Brazil confirms existence of uncontacted tribe

June 22, 2011

Uncontacted Amazon people, Javari Valley, Brazil. © Peetsa/FUNAI/CGIIRC Archive

This page was created in 2011 and may contain language which is now outdated.

Uncontacted Amazon people, Javari Valley, Brazil. © Peetsa/FUNAI/CGIIRC Archive

The Brazilian authorities have confirmed the existence of a group of approximately 200 uncontacted Indians in the Amazon.

An overflight carried out by the government’s Indian Affairs Department, FUNAI, has revealed that these Indians are living in three clearings in the Javari Valley in the western Amazon, close to the border with Peru.

Uncontacted people’s houses, Javari Valley, Brazil. © Peetsa/FUNAI/CGIIRC Archive

Uncontacted people’s houses, Javari Valley, Brazil. © Peetsa/FUNAI/CGIIRC Archive

Uncontacted people’s houses, Javari Valley, Brazil. © Peetsa/FUNAI/CGIIRC Archive

Fabricio Amorim, the leader of FUNAI’s overflight expedition, said that the Indians were growing corn, bananas, peanuts and other crops.
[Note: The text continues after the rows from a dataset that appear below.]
Relaxed structures: Cmcm YBO3(100) on I-42d CuInSe2(101)

2 cells of YBO3(100) on 3 of CuInSe2(101), with [01-1] along [1-3-1]; the film is strained by −0.5% and −1.6% in the plane and +1.0% along its normal. The learned potential PET-MAD placed the film on the substrate, for up to three pairs of terminations. DFT then relaxed up to 6 Å on each side of the interface, with the rest of the substrate held and the rest of the film rigid, and the same atoms of each slab alone.

The interface (48 B, 30 Cu, 30 In, 144 O, 60 Se and 48 Y atoms), relaxed in r2SCAN+rVV10:
360
Lattice="8.6791 6.4874 0 -8.6791 6.4874 0 0 0 61.44" pbc="T T F"
Se 1.609 2.059 6.878
Se -1.284 8.546 6.878
Se 4.502 8.546 6.878
Cu 0.001 0.68 7.651
Cu -2.892 7.167 7.651
Cu 2.894 7.167 7.651
Cu 0.295 3.376 8.246
Cu -2.598 9.863 8.246
Cu 3.188 9.863 8.246
Se -4.482 5.729 8.425
Se 1.304 5.729 8.425
Se 7.09 5.729 8.425
In -5.903 7.874 9.069
In -0.117 7.874 9.069
In 5.669 7.874 9.069
Se -1.355 3.284 9.884
Se -4.248 9.772 9.884
Se 1.538 9.772 9.884
In -2.915 5.309 10.473
In 2.871 5.309 10.473
In -0.022 11.796 10.473
Se -7.224 7.289 11.275
Se -1.438 7.289 11.275
Se 4.348 7.289 11.275
Cu 0 2.654 11.768
Cu -2.893 9.141 11.768
Cu 2.893 9.141 11.768
Se -4.514 4.598 12.415
Se 1.272 4.598 12.415
Se -1.621 11.085 12.415
Cu -5.786 6.542 13.062
Cu 0 6.542 13.062
Cu 5.786 6.542 13.062
Se -1.446 1.922 13.553
Se -4.34 8.409 13.553
Se 1.446 8.409 13.553
In -2.893 3.944 14.357
In 2.893 3.944 14.357
In 0 10.431 14.357
Se -7.058 5.888 15.004
Se -1.272 5.888 15.004
H -0.532 5.479 10.189
H 5.005 11.735 10.168
Mo 10.2 6.903 10.839
Mo 10.097 9.21 10.859
Mo 7.755 7.808 11.387
Mo 8.418 9.619 12.467
Mo 9.503 7.293 12.93

A slab (H16Mo5O56Si32), relaxed in r2SCAN+rVV10 with the first 40 atoms held:
109
Lattice="12.8567 0 0 -2.0524 12.6918 0 0 0 26.7" pbc="T T F"
H 7.08 2.814 2
H 3.353 5.987 2
H -0.375 9.16 2
H 8.755 12.333 2
H 1.73 0.184 2.474
H 10.859 3.357 2.474
H 7.132 6.53 2.474
H 3.405 9.703 2.474
O 5.86 1.102 3.332
O 2.133 4.275 3.332
O 11.262 7.448 3.332
O 7.535 10.621 3.332
Si 6.589 2.542 3.355
Si 2.862 5.715 3.355
Si -0.866 8.888 3.355
Si 8.264 12.061 3.355
Si 2.254 0.294 3.843
O 9.267 0.518 3.774
Si 11.383 3.467 3.843
O 5.539 3.691 3.774
Si 7.656 6.64 3.843
O 1.812 6.864 3.774
Si 3.929 9.813 3.843
O 10.941 10.037 3.774
O 0 2.816 3.898
O 9.129 5.989 3.898
O 5.402 9.162 3.898
O 1.675 12.335 3.898
Si 5.232 0.017 4.345
O 2.383 1.84 4.29
Si 1.505 3.19 4.345
O 11.512 5.013 4.29
Si 10.634 6.363 4.345
O 7.785 8.186 4.29
Si 6.907 9.536 4.345
O 4.058 11.359 4.29
O 7.806 2.578 4.414
O 4.078 5.75 4.414
O 0.351 8.923 4.414
O 9.48 12.096 4.414
Si 5.378 4.893 4.842
Si 1.651 8.065 4.843
Si 10.783 11.241 4.85
Si 9.098 1.714 4.864
O 10.407 2.668 4.865
O 6.68 5.849 4.865
O 2.952 9.021 4.865
O -0.774 12.198 4.864
O 5.181 0.691 5.798
O 1.526 3.822 5.835
O 10.655 6.995 5.835
O 7.005 10.158 5.825
O 5.173 4.318 6.334
O 1.461 7.468 6.331
O 8.873 1.154 6.364
O 10.639 10.661 6.353
Si 4.667 0.539 7.312
Si 0.917 3.624 7.315
Si 10.066 6.77 7.319
O 5.474 8.644 7.31
Si 6.331 10.025 7.278
O 0.118 2.22 7.356
O 9.297 5.35 7.355
O 5.427 11.317 7.52
O 1.805 11.825 7.457
O 3.649 1.738 7.681
O -0.096 4.835 7.664
O 9.041 7.963 7.694
Si 5.744 4.565 7.825
Si 2.013 7.694 7.831
Si 9.418 1.316 7.882
Si -1.696 10.895 7.868
O 10.9 0.664 7.971
O 7.191 3.88 7.992
O 3.482 7.046 8.013
O 5.924 6.149 8.136
O -0.224 10.272 8.113
O 2.152 9.268 8.166
O -1.588 12.459 8.246
O 5.951 0.637 8.256
O 9.591 2.886 8.264
Si 5.01 7.47 8.315
Si 12.405 1.096 8.373
O 2.089 3.676 8.428
Si 8.718 4.24 8.386
O 11.251 6.82 8.419
O 7.486 9.934 8.424
Si 1.327 10.627 8.415
Si 3.447 2.876 8.819
Si -0.277 5.976 8.806
Si 8.849 9.134 8.799
O 10.113 10.138 8.841
Si 4.938 12.194 8.843
O 4.698 3.907 8.862
O 0.998 6.973 8.852
O 8.45 0.58 8.951
H 3.768 10.998 9.099
H 5.176 7.957 9.716
H 12.467 1.6 9.754
H 8.804 4.756 9.762
H 1.445 11.005 9.881
H -0.441 5.381 10.136
H 3.297 2.289 10.156
H 8.656 8.576 10.15
Mo 5.776 10.008 10.898
Mo 3.394 11.175 10.878
Mo 5.944 12.331 10.986
Mo 6.072 0.197 12.189
Mo 4.693 10.447 12.78

A slab (H16Mo5O56Si32), relaxed in r2SCAN+rVV10 with the first 40 atoms held:
109
Lattice="12.8567 0 0 -2.0524 12.6918 0 0 0 26.7" pbc="T T F"
H 7.08 2.814 2
H 3.353 5.987 2
H -0.375 9.16 2
H 8.755 12.333 2
H 1.73 0.184 2.474
H 10.859 3.357 2.474
H 7.132 6.53 2.474
H 3.405 9.703 2.474
O 5.86 1.102 3.332
O 2.133 4.275 3.332
O 11.262 7.448 3.332
O 7.535 10.621 3.332
Si 6.589 2.542 3.355
Si 2.862 5.715 3.355
Si -0.866 8.888 3.355
Si 8.264 12.061 3.355
Si 2.254 0.294 3.843
O 9.267 0.518 3.774
Si 11.383 3.467 3.843
O 5.539 3.691 3.774
Si 7.656 6.64 3.843
O 1.812 6.864 3.774
Si 3.929 9.813 3.843
O 10.941 10.037 3.774
O 0 2.816 3.898
O 9.129 5.989 3.898
O 5.402 9.162 3.898
O 1.675 12.335 3.898
Si 5.232 0.017 4.345
O 2.383 1.84 4.29
Si 1.505 3.19 4.345
O 11.512 5.013 4.29
Si 10.634 6.363 4.345
O 7.785 8.186 4.29
Si 6.907 9.536 4.345
O 4.058 11.359 4.29
O 7.806 2.578 4.414
O 4.078 5.75 4.414
O 0.351 8.923 4.414
O 9.48 12.096 4.414
Si 9.104 1.719 4.843
Si 5.378 4.892 4.846
Si 1.65 8.067 4.844
O 10.408 2.675 4.866
O 6.681 5.847 4.865
O 2.953 9.02 4.867
Si 10.774 11.234 4.855
O -0.775 12.189 4.864
O 5.264 0.647 5.835
O 1.528 3.827 5.835
O 10.703 7.004 5.823
O 6.906 10.162 5.829
O 8.901 1.132 6.33
O 5.19 4.297 6.335
O 1.454 7.479 6.336
O 10.557 10.648 6.341
Si 4.691 0.397 7.321
O 0.2 2.135 7.32
Si 0.964 3.554 7.32
O 9.264 5.366 7.26
Si 10.037 6.791 7.268
Si 6.378 9.953 7.339
O 1.878 11.663 7.336
O 5.58 8.54 7.418
O 9.077 8.018 7.609
O 3.65 1.573 7.706
O -0.08 4.718 7.746
O 5.351 11.15 7.705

He warned, ‘Among the main threats to the well-being of these groups are illegal fishing, hunting, logging, mining, cattle ranching, missionary actions… and drug trafficking’, and added that oil exploration on the Peruvian side of the border also poses a risk to these people.

FUNAI’s policy is not to contact the Indians, but to monitor their land so that they can live there undisturbed, as they wish. It is crucial that the authorities remove all illegal invaders from the Indigenous territory.

The Javari Valley is home to the highest concentration of uncontacted tribes in the world; around 2,000 uncontacted Indians are thought to live there.

Survival International’s release of unique aerial footage of another uncontacted tribe nearby, and its warning that these Indians were threatened by illegal logging in Peru, sparked a worldwide outcry.